Documentation she found helped boost the price of a Faberge parasol knob to $80,500 at Sotheby’s New York last November. Bills she dug up showed Tsar Nicholas II and Empress Alexandra Fedorovna purchased the gem-set object for 185 rubles on Oct. 28, 1897.
“If it didn’t have the imperial connection, it probably would have stayed within the estimate” of $15,000 to $20,000, said Karen Kettering, Sotheby’s vice president for Russian art.
Sotheby’s catalog acknowledges Chestnykh’s help with its cover lot in Tuesday’s Russian art sale: an elaborate micro-mosaic table made by Italy’s Barberi workshop for the Russian court in the early 1830s. It has a presale estimate of $400,000 to $600,000.
Resting on a pedestal shaped like three double-headed eagles, the tabletop has hundreds of thousands of tiny pieces of colored glass arranged to depict a battle between Russian and Turkish soldiers.
“I dedicated more than a year to this table,” said Chestnykh, 41, in an interview in New York last week. “It’s like my baby. You sit on your bum and read, read and read.”
The research led her to Russia’s Prince Anatole Demidoff, an heir to an industrialist family who lived in Italy and commissioned the table from Barberi, a famous company patronized by Nicholas I.
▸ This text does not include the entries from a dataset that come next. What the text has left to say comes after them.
Output of a DFT surrogate for possibly hypothetical materials

Within ML-HSE06+SOC, the interface of InAs1−xPx (x = 0.6875) with In0.5625Al0.125Ga0.3125As0.875Sb0.125 on a (001) InP substrate (remark: this method failed a lab check) is found to have a band offset CBM(In0.5625Al0.125Ga0.3125As0.875Sb0.125) − CBM(InAs0.3125P0.6875) of -0.06 eV.
Within ML-r2SCAN, Ga3La5Ba (P4bm) is found to have a bulk modulus B of 34.1 GPa.
Within ML-r2SCAN, Al2Zn9Y3 (Immm) is found to have a bulk modulus B of 84 GPa.
Within ML-r2SCAN with HSE06 band edges, F on the Se site (F_Se) in Cu2B2SeS3 (C2) (under the most favorable growth conditions for the defect) (remark: further charges may be stable) is found to have a formation energy (EF = Eg/2) of 1.98 eV.
Within ML-HSE06, Fe on the Ge site (Fe_Ge) in GaSr2GeN (P2_1/m) (remark: further charges may be stable) is found to have a (0/-) thermodynamic transition level above the valence band edge of 0.34 eV.
the interface of SrZrO3 with BaZrxSn1−xO3 (x = 0.5) on a (001) LaInO3 substrate was studied in an ML model of a dielectric-dependent hybrid+SOC (remark: this method failed a lab check), where its band offset CBM(BaZr0.5Sn0.5O3) − CBM(SrZrO3) equals 0.69 eV.
Pr3Cd8Ge3Pt6Au5 (Pnma) was studied in ML-r2SCAN, where its Drude plasma frequency equals 3.06 eV.
Within ML-r2SCAN, Ru2B3 on ZnO(000-1) is found to have a specific interfacial energy of 0.33 J/m^2.
Within ML-r2SCAN, Rb8Ni5Bi12Sb5Pd10 (P4/mmm) is found to have a Drude plasma frequency of 3.07 eV.
Within ML-r2SCAN with hybrid band edges, a-Si0.6La0.4O1.8 on InAs (remark: a learned potential made the glass; this method failed a lab check) is found to have an electron injection barrier of 4.32 eV.
The neutral O vacancy (V_O) in zircon-type CrHoO4 (O-rich conditions) was studied in ML-r2SCAN, where its energy of formation equals 4.24 eV.
Within ML-r2SCAN with HSE06 band edges, Sb on Ce's site in CeCd2AsP8 (Pmm2) (remark: further charges may be stable) is found to have a (+/0) thermodynamic transition level above the valence band edge of 0.76 eV.
the interface of LaxBi1−xInO3 (x = 0.5) with BaZrO3 on a (001) SrTiO3 substrate was studied in an ML model of a dielectric-dependent hybrid+SOC (remark: this method failed a lab check), where its band offset CBM(BaZrO3) − CBM(La0.5Bi0.5InO3) equals 0.02 eV.
Within ML-r2SCAN+rVV10, BaIn2Te4 (Cccm) is found to have a κL (avg., isotopically pure, 300 K, r2SCAN-BTE) of 1.45 W/m·K.
Within ML-r2SCAN+rVV10, BiNa3Rb (Cmmm) is found to have a bulk modulus B of 9.9 GPa.
V24S76 glass was studied in ML-r2SCAN+rVV10 (remark: a learned potential made the glass), where its Young's modulus equals 21.5 GPa.
Within an ML model of a dielectric-dependent hybrid+SOC, the interface of BaTiO3 with SrxCa1−xZrO3 (x = 0.5) on a (001) KTa0.75Nb0.25O3 substrate (remark: this method failed a lab check) is found to have a band offset VBM(BaTiO3) − VBM(Sr0.5Ca0.5ZrO3) of 0.82 eV.
Within ML-r2SCAN, InTl2P3O9 (Pmn2_1) is found to have a clamped-ion permittivity ε∞ computed with the r2SCAN functional of 3.20.
ScGa/c-BN(001) was studied in ML-r2SCAN, where its specific interfacial energy equals 2.09 J/m^2.
Within an ML model of a learned potential, Si0.75Y0.25O1.058N0.545 glass is found to have a mass per unit volume of 3.33 g/cm^3.
C8H16BaO9P2 (C2/c) was studied in ML-HSE06, where its estimated band gap equals 6.44 eV.
Within ML-r2SCAN, TiWGaAl (Pmmm) is found to have a Drude plasma frequency of 4.83 eV.
Within ML-HSE06, Mg on the In site (Mg_In) in InScO3 (R-3) (remark: further charges may be stable) is found to have a (0/-) thermodynamic transition level above the valence band edge of 0.62 eV.
Within ML-r2SCANh, PbNb2O6 (Cc) is found to have a high-frequency dielectric constant of 5.32.
Within ML-r2SCAN with HSE06's shift, (P2O5)0.55(Ta2O5)0.45 glass (remark: a learned potential made the glass; this method failed a lab check) is found to have an estimated Tauc gap of 4.80 eV.
CdAsCl5 (C2/c) was studied in ML-r2SCAN+rVV10 and HSE06, where its static relative permittivity equals 10.1.
Ge_i diffusion in Nb3Mg2Po2Ge6 (P-1) (path: the easiest) was studied in ML-r2SCAN on a learned potential's paths, where its migration barrier equals 0.41 eV.
Within ML-r2SCAN+rVV10, Zr0.94P0.06O1.796N0.156 glass (remark: a learned potential made the glass) is found to have a Young's modulus of 135 GPa.
Within ML-r2SCAN, Al4Pd4Er3 (Immm) is found to have a shear modulus of elasticity of 32.3 GPa.
TiCdNa2Te2S2 (C2) was studied in ML-HSE06 with spin-orbit coupling where it matters, averaged at 300 K, over all directions, where its ⟨mh*⟩ (HSE06) equals 0.85 m_0.
Within ML-r2SCAN+rVV10, Hf0.62Si0.21Al0.17O0.766N0.766 glass (remark: a learned potential made the glass) is found to have a Young's modulus of 163 GPa.
Within ML-r2SCAN with HSE06's shift, a-Si24.8Al9.8B3O50N12.5 (remark: a learned potential made the glass; this method failed a lab check) is found to have an estimated Tauc gap of 5.86 eV.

“Demidoff had a complicated relationship with the tsar and most likely intended this table as a gift for him,” Chestnykh said.
Research often takes years, yet occasionally she gets lucky. She spent less than two months locating a file related to two sets of early 20th-century skis and a pair of leather boots that belonged to Prince Alexei and are offered at the Sotheby’s sale with a presale estimate of $60,000 to $80,000.
The items were a gift from the Moscow Ski Club to the tsar’s son in 1910. The group petitioned the Imperial Court for permission to present the skiing equipment to the 6-year-old Alexei and request that he become a patron of the organization. The Bolsheviks killed Alexei with the rest of his family in 1918.
“The archivist told me that I was the first person who requested this file in 50 years,” said Chestnykh, whose name means “honest” in Russian.
What is imperial provenance worth? “Depending on what the object is, it can easily double or triple in value,” said Mark Moehrke, Christie’s director of Russian art.
Last November, Christie’s sold a Faberge brooch decorated with a diamond lily-of-the-valley for £32,450 ($53,059), up from the presale estimate of £10,000 to £15,000. It was a gift from Empress Alexandra Fedorovna to Baroness Ungern-Sternberg in June 1898.
“Having a good object is one thing,” Chestnykh said. “But history gives the same object the wings.”